There is also a lot of fun to be had with the fact that, since this is essentially a land of Lokis that we’re in, we get to see how all these different variants of the character interact with one another. You get some good moments with Richard E. Grant’s Classic Loki, and of course Alligator Loki is a star in and of itself, but then you have very funny interactions between a figure known as “President Loki” – who’s pretty prominent in the series trailers, with his “Vote for Loki” badge and ripped suit – and several other variants, and this being the traitorous character we all know by this point, there’s double-crosses aplenty across the board.
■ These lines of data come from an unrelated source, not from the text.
{"compound": "wurtzite GaN with Sr on 8.33% of the cation sites and Ti on 8.33% of the cation sites", "system": "stress-free, one quasi-random Ga40Sr4Ti4N48 cell", "method": "DFT (PBEsol)", "remark": "the same calculation in r2SCAN+rVV10 missed its lab check", "ε∞ perpendicular to c": 6.48, "ε∞ (E ∥ c)": 6.77}
{"compound": "wurtzite GaN with Ca on 16.7% of the cation sites and Sn on 16.7% of the cation sites", "system": "stress-free, one quasi-random Ga32Ca8Sn8N48 cell", "method": "DFT (PBEsol)", "remark": "the same calculation in r2SCAN+rVV10 missed its lab check; the gap is narrow, which makes responses unsure", "ε∞ perpendicular to c": 6.78, "ε∞ (E ∥ c)": 7.01}
{"compound": "wurtzite AlN doped with 8.33% B on the cation sites", "system": "no applied stress, one SQS realization with cell contents Al44B4N48", "method": "DFT (PBEsol)", "remark": "the same calculation in r2SCAN+rVV10 missed its lab check", "ε∞ perpendicular to c": 4.62, "ε∞ (E ∥ c)": 4.84}
{"compound": "beryllium- and silicon-codoped wurtzite AlN, with 25% and 25% of cation sites occupied, respectively", "system": "no applied stress, one SQS realization with cell contents Al24Be12Si12N48", "method": "DFT (LDA)", "remark": "the same calculation in r2SCAN+rVV10 missed its lab check", "ε∞ perpendicular to c": 4.59, "ε∞ (E ∥ c)": 4.79}
{"compound": "wurtzite Al0.75Sc0.25N co-doped with Be on 4.17% of cation sites and O on 4.17% of anion sites", "system": "no applied stress, one SQS realization with cell contents Al34Sc12Be2N46O2", "method": "r²SCAN+rVV10", "remark": "this method missed its lab check", "ε∞ perpendicular to c": 4.71, "ε∞ (E ∥ c)": 4.94}
{"compound": "wurtzite Al0.75Sc0.25N co-doped with 2.08% C and 2.08% O on the anion sublattice", "system": "no applied stress, one SQS realization with cell contents Al36Sc12CN46O", "method": "hybrid DFT (HSE06)", "remark": "the same calculation in r2SCAN+rVV10 missed its lab check", "ε∞ perpendicular to c": 4.61, "ε∞ (E ∥ c)": 4.89}
{"compound": "wurtzite GaN with La on 33.3% of the cation sites", "system": "(0001) film at -3% biaxial strain, one quasi-random Ga32La16N48 cell", "method": "r²SCAN+rVV10", "remark": "this method missed its lab check", "ε∞ perpendicular to c": 6.83, "ε∞ (E ∥ c)": 7.05}
{"compound": "oxygen-doped wurtzite AlN (6.25% of the anion sites) with 2.08% compensating cation vacancies", "system": "(0001) film under +2% biaxial epitaxial strain, Al47N45O3 cell", "method": "r²SCAN+rVV10", "remark": "this method missed its lab check", "ε∞ perpendicular to c": 4.14, "ε∞ (E ∥ c)": 4.28}
{"compound": "wurtzite ZnO with Be on 25% of the cation sites", "system": "stress-free, one quasi-random Zn36Be12O48 cell", "method": "DFT (LDA)", "remark": "the same calculation in r2SCAN+rVV10 missed its lab check", "ε∞ perpendicular to c": 4.21, "ε∞ (E ∥ c)": 4.30}
{"compound": "wurtzite GaN doped with Ge (18.8% of cation sites), charge-compensated by cation vacancies (6.25% of cation sites)", "system": "no applied stress, one SQS realization with cell contents Ga36Ge9N48", "method": "DFT (PBEsol)", "remark": "the same calculation in r2SCAN+rVV10 missed its lab check", "ε∞ perpendicular to c": 5.86, "ε∞ (E ∥ c)": 6.01}
{"compound": "lithium- and tantalum-codoped wurtzite AlN, with 4.17% and 4.17% of cation sites occupied, respectively", "system": "no applied stress, one SQS realization with cell contents Al44Li2Ta2N48", "method": "DFT (r2SCAN)", "remark": "the same calculation in r2SCAN+rVV10 missed its lab check", "ε∞ perpendicular to c": 4.37, "ε∞ (E ∥ c)": 4.62}
{"compound": "wurtzite GaN doped with 4.17% Gd on the cation sites", "system": "no applied stress, one SQS realization with cell contents Ga46Gd2N48", "method": "DFT (PBEsol)", "remark": "the same calculation in r2SCAN+rVV10 missed its lab check", "ε∞ perpendicular to c": 6.00, "ε∞ (E ∥ c)": 6.17}
{"compound": "magnesium- and tantalum-codoped wurtzite AlN, with 4.17% and 2.08% of cation sites occupied, respectively", "system": "no applied stress, one SQS realization with cell contents Al45Mg2TaN48", "method": "DFT (LDA)", "remark": "the same calculation in r2SCAN+rVV10 missed its lab check", "ε∞ perpendicular to c": 4.57, "ε∞ (E ∥ c)": 4.83}
{"compound": "wurtzite GaN doped with 4.17% B on the cation sites", "system": "no applied stress, one SQS realization with cell contents Ga46B2N48", "method": "r²SCAN+rVV10", "remark": "this method missed its lab check", "ε∞ perpendicular to c": 5.38, "ε∞ (E ∥ c)": 5.55}
{"compound": "wurtzite GaN with Zr on 12.5% of the cation sites and compensating vacancies on 4.17% of the cation sites", "system": "stress-free, one quasi-random Ga40Zr6N48 cell", "method": "DFT (LDA)", "remark": "the same calculation in r2SCAN+rVV10 missed its lab check", "ε∞ perpendicular to c": 6.07, "ε∞ (E ∥ c)": 6.22}
{"compound": "wurtzite AlN doped with 16.7% Sb on the cation sites", "system": "no applied stress, one SQS realization with cell contents Al40Sb8N48", "method": "DFT (LDA)", "remark": "the same calculation in r2SCAN+rVV10 missed its lab check; the gap is narrow, which makes responses unsure", "ε∞ perpendicular to c": 6.80, "ε∞ (E ∥ c)": 8.07}
{"compound": "magnesium- and hafnium-codoped wurtzite AlN, with 16.7% and 16.7% of cation sites occupied, respectively", "system": "film orientation (0001), +2% biaxial strain, Al32Mg8Hf8N48 simulation cell, one quasi-random structure", "method": "DFT (PBEsol)", "remark": "the same calculation in r2SCAN+rVV10 missed its lab check", "ε∞ perpendicular to c": 5.24, "ε∞ (E ∥ c)": 5.59}
{"compound": "wurtzite Al0.75Sc0.25N doped with 8.33% B on the cation sites", "system": "no applied stress, one SQS realization with cell contents Al32Sc12B4N48", "method": "DFT (LDA)", "remark": "the same calculation in r2SCAN+rVV10 missed its lab check", "ε∞ perpendicular to c": 5.30, "ε∞ (E ∥ c)": 5.52}
{"compound": "wurtzite GaN doped with 33.3% Lu on the cation sites", "system": "film orientation (0001), 0% biaxial strain, Ga32Lu16N48 simulation cell, one quasi-random structure", "method": "DFT (r2SCAN)", "remark": "the same calculation in r2SCAN+rVV10 missed its lab check", "ε∞ perpendicular to c": 5.79, "ε∞ (E ∥ c)": 5.93}
{"compound": "wurtzite GaN with 2.08% of the anions replaced by As", "system": "Ga48N47As cell at its equilibrium lattice parameters", "method": "r²SCAN+rVV10", "remark": "this method missed its lab check", "ε∞ perpendicular to c": 5.54, "ε∞ (E ∥ c)": 5.72}
{"compound": "wurtzite Al0.67Sc0.33N doped with 8.33% Ga on the cation sites", "system": "film orientation (0001), -3% biaxial strain, Al28Sc16Ga4N48 simulation cell, one quasi-random structure", "method": "DFT (LDA)", "remark": "the same calculation in r2SCAN+rVV10 missed its lab check", "ε∞ perpendicular to c": 5.44, "ε∞ (E ∥ c)": 5.67}
{"compound": "vacancy-compensated Mg-doped wurtzite GaN (Mg on 6.25% of cation sites, vacancies on 2.08% of N sites)", "system": "no applied stress, one SQS realization with cell contents Ga45Mg3N47", "method": "DFT (PBEsol)", "remark": "the same calculation in r2SCAN+rVV10 missed its lab check", "ε∞ perpendicular to c": 6.09, "ε∞ (E ∥ c)": 6.37}
{"compound": "calcium- and silicon-codoped wurtzite AlN, with 16.7% and 16.7% of cation sites occupied, respectively", "system": "film orientation (0001), +2% biaxial strain, Al32Ca8Si8N48 simulation cell, one quasi-random structure", "method": "DFT (PBEsol)", "remark": "the same calculation in r2SCAN+rVV10 missed its lab check", "ε∞ perpendicular to c": 4.96, "ε∞ (E ∥ c)": 5.05}
{"compound": "wurtzite GaN doped with 4.17% La on the cation sites", "system": "no applied stress, one SQS realization with cell contents Ga46La2N48", "method": "DFT (LDA)", "remark": "the same calculation in r2SCAN+rVV10 missed its lab check", "ε∞ perpendicular to c": 5.92, "ε∞ (E ∥ c)": 6.07}
{"compound": "vacancy-compensated Zn-doped wurtzite Al0.75Sc0.25N (Zn on 18.8% of cation sites, vacancies on 6.25% of N sites)", "system": "no applied stress, one SQS realization with cell contents Al27Sc12Zn9N45", "method": "hybrid DFT (HSE06)", "remark": "the same calculation in r2SCAN+rVV10 missed its lab check", "ε∞ perpendicular to c": 4.74, "ε∞ (E ∥ c)": 5.00}
{"compound": "AlN in the wurtzite structure", "system": "(0001) film, εxx = εyy = +1%", "method": "DFT (PBEsol)", "remark": "the same calculation in r2SCAN+rVV10 missed its lab check", "ε∞ perpendicular to c": 4.57, "ε∞ (E ∥ c)": 4.78}
{"compound": "wurtzite AlN with Be on 8.33% of the cation sites and Si on 8.33% of the cation sites", "system": "stress-free, one quasi-random Al40Be4Si4N48 cell", "method": "DFT (PBEsol)", "remark": "the same calculation in r2SCAN+rVV10 missed its lab check", "ε∞ perpendicular to c": 4.60, "ε∞ (E ∥ c)": 4.85}
{"compound": "wurtzite Al0.75Sc0.25N doped with Hf (6.25% of cation sites), charge-compensated by cation vacancies (2.08% of cation sites)", "system": "film orientation (0001), -3% biaxial strain, Al32Sc12Hf3N48 simulation cell, one quasi-random structure", "method": "r²SCAN+rVV10", "remark": "this method missed its lab check", "ε∞ perpendicular to c": 4.98, "ε∞ (E ∥ c)": 5.24}
{"compound": "wurtzite Al0.75Sc0.25N doped with 16.7% Y on the cation sites", "system": "film orientation (0001), +3% biaxial strain, Al28Sc12Y8N48 simulation cell, one quasi-random structure", "method": "DFT (r2SCAN)", "remark": "the same calculation in r2SCAN+rVV10 missed its lab check", "ε∞ perpendicular to c": 5.27, "ε∞ (E ∥ c)": 5.52}
{"compound": "wurtzite GaN with 4.17% of the anions replaced by P", "system": "Ga48P2N46 cell at its equilibrium lattice parameters", "method": "r²SCAN+rVV10", "remark": "this method missed its lab check", "ε∞ perpendicular to c": 5.62, "ε∞ (E ∥ c)": 5.85}
{"compound": "zinc- and tungsten-codoped wurtzite GaN, with 25% and 8.33% of cation sites occupied, respectively", "system": "no applied stress, one SQS realization with cell contents Ga32Zn12W4N48", "method": "hybrid DFT (HSE06)", "remark": "the same calculation in r2SCAN+rVV10 missed its lab check", "ε∞ perpendicular to c": 5.65, "ε∞ (E ∥ c)": 5.83}
{"compound": "wurtzite GaN with Mg on 16.7% of the cation sites and Ti on 16.7% of the cation sites", "system": "stress-free, one quasi-random Ga32Mg8Ti8N48 cell", "method": "r²SCAN+rVV10", "remark": "this method missed its lab check", "ε∞ perpendicular to c": 5.79, "ε∞ (E ∥ c)": 6.02}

When it comes to some of the more tender interactions – Loki and Sylvie continue to share impeccable chemistry with each other, as do Loki and Wilson’s good-hearted Mobius – the episode also works because you’ve spent enough time with these characters to be charmed by their charisma and screen presence that you certainly feel empathy towards their plight, and you do root for them when they embark on dangerous missions such as the one they go on here. Again, the writing is very good at giving you characters and scenarios to care about while it’s also indulging in plenty of mind-boggling sci-fi, and it makes you all the more curious as to what exactly lies in store during next week’s finale.
With one episode left to go, I’m already running out of ways to say how Loki is by far Marvel’s strongest mini-series to date. I know that I’ve said this in every episode review so far, but it really is high-level storytelling that Marvel is working with here, and succeeds where previous Marvel series didn’t quite make the landing when it comes to making each entry consistently entertaining and with barely a lull in-between, not to mention that it explores vast new corners of the Marvel Cinematic Universe without reneging on certain promises, and actually seeming to follow through on the increasingly high expectations placed upon it. That continues with this penultimate episode, and is almost certain to conclude with next week’s surprising, and hopefully satisfying, final instalment – even if there is no Alligator Loki to fall back on.
SO, TO SUM UP…
Loki: Episode 5 – Journey Into Mystery is a gorgeous and rather epic-feeling penultimate episode that has fun with its fantastical setting as well as the numerous Loki variants interacting with each other (Alligator Loki, of course, being a major highlight), setting itself up nicely for what is certain to be a thrilling and satisfying conclusion to the series.